I think what you are seeing is a manifestation of https://github.com/sramirez/spark-MDLP-discretization/issues/14 I have fixed this problem in my fork https://github.com/esi-mineset/spark-MDLP-discretization but Sergio was reluctant to take the PR because he felt that it might adversely effect performance. Which fork and branch are you using to build? I believe the unit tests were working when I build with 2.1.0, but I have not checked recently.

CarreauClement commented 7 years ago

Hello, I needed to use the MDLP discretizer on Spark 2.X so I wanted to use yours but it didn’t compile. Anyway, here’s what I did to make it work : In the pom.xml • Changed the version of spark in the pom.xml to 2.X (instead of 1.6.2)

In src/main/scala/org/apache/spark/ml/feature/MDLPDiscretizer.scala • Changed “import org.apache.spark.mllib.linalg.” to “import org.apache.spark.ml.linalg.” • Added “import org.apache.spark.mllib.linalg.{Vectors => OldVectors}” • Changed “val discOp = udf { discModel.transform _ }” to “val discOp = udf ( (mlVector: Vector) => discModel.transform(OldVectors.fromML(mlVector)).asML )”

I think that’s all. Now it compiles, works with Spark 2.X and I can use it in my pipelines (or so it seems ☺)

Can you tell me if this problem is on my side ?

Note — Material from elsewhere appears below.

Computed values

With the study of adsorption in HSE06 (starting from r2SCAN's structures), we obtain for the (001) surface of Nb3Ag (C2/m) (remark: on one of two sides that nearly tie) a HSE06 adsorption energy of O of 2.24 eV. Calculations on CsAl2Ti4N3 (P-3) (non-spin-polarized) with r2SCAN+rVV10 yield a heat of formation of -1.3 eV/atom. With r2SCAN+rVV10, we obtain for Sn2Ge7Si6 (C2221) a calculated direct band gap of 0.82 eV. Calculations on ordered CoGe0.5Si0.5 (P21) with RPA on RPBE's orbitals, for r2SCAN's lowest face yield an E_surf (RPA) of 1.73 J/m². Calculations on Ba2TaAs3 (C2/c) with hybrid DFT (HSE06) yield a calculated direct band gap of 0.97 eV. With r2SCAN+rVV10, we obtain for the (10-14) face of KScTe2 (R-3m) a surface formation energy of 0.4 J/m². With hybrid DFT (HSE06), we obtain for ordered GeSe0.5S1.5 (P2/c) a calculated direct band gap of 1.87 eV. Calculations on the (1 1 0) face of CoScTe (F-43m) (non-spin-polarized) with DFT (r2SCAN) yield an ionisation energy of 3.6 eV. With DFT (r2SCAN), we obtain for GdAl31O48 (P1) an incompressibility of 249 GPa. With DFT (r2SCAN), we obtain for the (0 0 1) face of TaNiPd (P4/nmm) (non-spin-polarized) a surface formation energy of 2.0 J/m². With DFT (r2SCAN), we obtain for Cd2AlTaO6 (P21/c) a modulus of rigidity (G) of 103 GPa and a Young modulus of 267 GPa. Calculations on the (1 1 8) face of Li6MgTe4 (P-4m2) with DFT (r2SCAN) yield an ionisation energy of 5.5 eV. Calculations on NaLaTi2O6 (Cmcm) with DD-RSH-CAM with spin-orbit coupling yield a calculated difference between the lowest direct and fundamental band gaps (E_dir − E_g) in DD-RSH-CAM of 0.03 eV. Calculations on CuTh2Nb3O12 (C2/c) with an optimally tuned hybrid with spin-orbit coupling yield a calculated band gap of 3.5 eV. With r2SCAN+rVV10, we obtain for Ag7CdMnIn7Te12Se4 (P1) a net magnetic moment μ of 0.0 μB per atom. With DFT (r2SCAN), we obtain for Sc6Al4B9 (P3m1) a net magnetic moment μ of 0.0 μB per atom. Calculations on Ti7InB12Sb (P3m1) with DFT (r2SCAN) yield a heat of formation of -1.0 eV/atom. Calculations on Zn26SnTe27 (P3m1) with r2SCAN+rVV10 yield a density ρ of 5.68 g/cm^3, an energy relative to competing phases of 28 meV atom⁻¹ and an atomization energy per atom of 2.60 eV/atom. Calculations on a neutral oxygen vacancy in PbBe4HfO7 (P63mc) with DFT (r2SCAN) yield a ΔM_tot per vacancy of 0.00 Bohr magnetons. Calculations on CuBe2AlS4 (Pc) with DFT (r2SCAN) yield a net magnetic moment μ of 0.0 μB per atom. Calculations on CaPbCdF6 (P4/nmm) with r2SCAN+rVV10 yield a heat of formation of -3.1 eV/atom. With DFT (r2SCAN), we obtain for Zn2GaVN4 (Pbca) a density ρ of 5.50 g/cm^3, an energy relative to competing phases of 38 meV atom⁻¹ and an atomization energy per atom of 4.27 eV/atom. Calculations on Cu2GeSe3 (Cc) with hybrid DFT (HSE06) yield a calculated direct band gap of 0.60 eV, a calculated energy gap including spin-orbit interaction of 0.55 eV, a density ρ of 5.53 g/cm^3 and an energy relative to competing phases of -18 meV atom⁻¹. Experiment gives Cu2GeSe3 (Cc) a band gap of 0.81 eV (300 K, optical absorption edge). Experiment gives Cu2GeSe3 (monoclinic) a density of 5.622 g/cm³ (calculated from X-ray cell). Calculations on Nb2S (P4/nmm) with DFT-PBEsol yield a heat of formation of -0.7 eV/atom. Calculations on the (1 1 -1) face of LiCaAlN2 (P21/c) with DFT (r2SCAN) yield a surface formation energy of 1.3 J/m². Calculations on the (1 1 0) face of Ca8Hf3GeO16 (P21/m) with DFT (r2SCAN) yield a surface formation energy of 1.1 J/m². With DFT (r2SCAN), we obtain for Zn2Sc3In5Sn2O18 (P-1) a net magnetic moment μ of 0.0 μB per atom. Calculations on Lu6PtGe2Si8 (Pmm2) (compare: mixture) with RPBE against the same mixture relaxed again yield a ΔE_RPBE vs. competing-phase mixture of 29 meV atom⁻¹. With DFT (r2SCAN), we obtain for Na3AgY4CdF18 (P3) a density ρ of 4.97 g/cm^3, an energy relative to competing phases of 8 meV atom⁻¹ and an atomization energy per atom of 5.14 eV/atom. Calculations on Be3GePN5 (C2) with DFT (r2SCAN) yield a density ρ of 4.00 g/cm^3, an energy relative to competing phases of 18 meV atom⁻¹ and an atomization energy per atom of 5.25 eV/atom. With DFT (r2SCAN), we obtain for Hf2Zr3Ru4Pt2 (I4/mmm) a modulus of rigidity (G) of 84 GPa and a Young modulus of 221 GPa. Calculations on NiSnF8 (C2/m) with r2SCAN+rVV10 yield a volume per atom of 12 Å^3/atom.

MarcKaminski commented 7 years ago

Thanks for your replies!

@barrybecker4
I was accidentally using branch "spark-2.0.1-upgrade-bb" from your fork, but now switched to master. Fitting the model now works! For transform() to work, I had to implement @CarreauClement's changes, otherwise I was getting an exception:

error from UDF that gets an element of a vector: argument 1 requires vector type, however, '_column_' is of vector type

@CarreauClement Thanks for your comment - it helped me resolve my issue very quickly!

Some of the tests still fail, but it seems that his is due to issue #14.
One further test fails in the fork (- Run MDLPD on all columns in red_train data (label = outcome, maxBins = 100) *** FAILED ***), because the file "red_train.data" is missing, which I could also not find in the repository.

Thanks again for your support and the good work! :)

sramirez commented 7 years ago

Yes, it seems that many changes have been introduced with Spark 2.1.x as I remember that my code worked properly with Spark 2.0.x. Anyway I've made some changes, including those pointed out by @MarcKaminski and @CarreauClement (thank you guys), which has been implemented in the master branch. If you notice something weird, please let me know. Almost all unit test ran successfully.

Here you can find a question in StackOverflow about this problem: https://stackoverflow.com/questions/38818879/matcherror-while-accessing-vector-column-in-spark-2-0#38819323

Apart from that, I'm going to upload a new version to spark-packages.

sramirez commented 7 years ago

New version uploaded, with all the problems fixed. Plus, PR made by @MarcKaminski related to metadata has been included.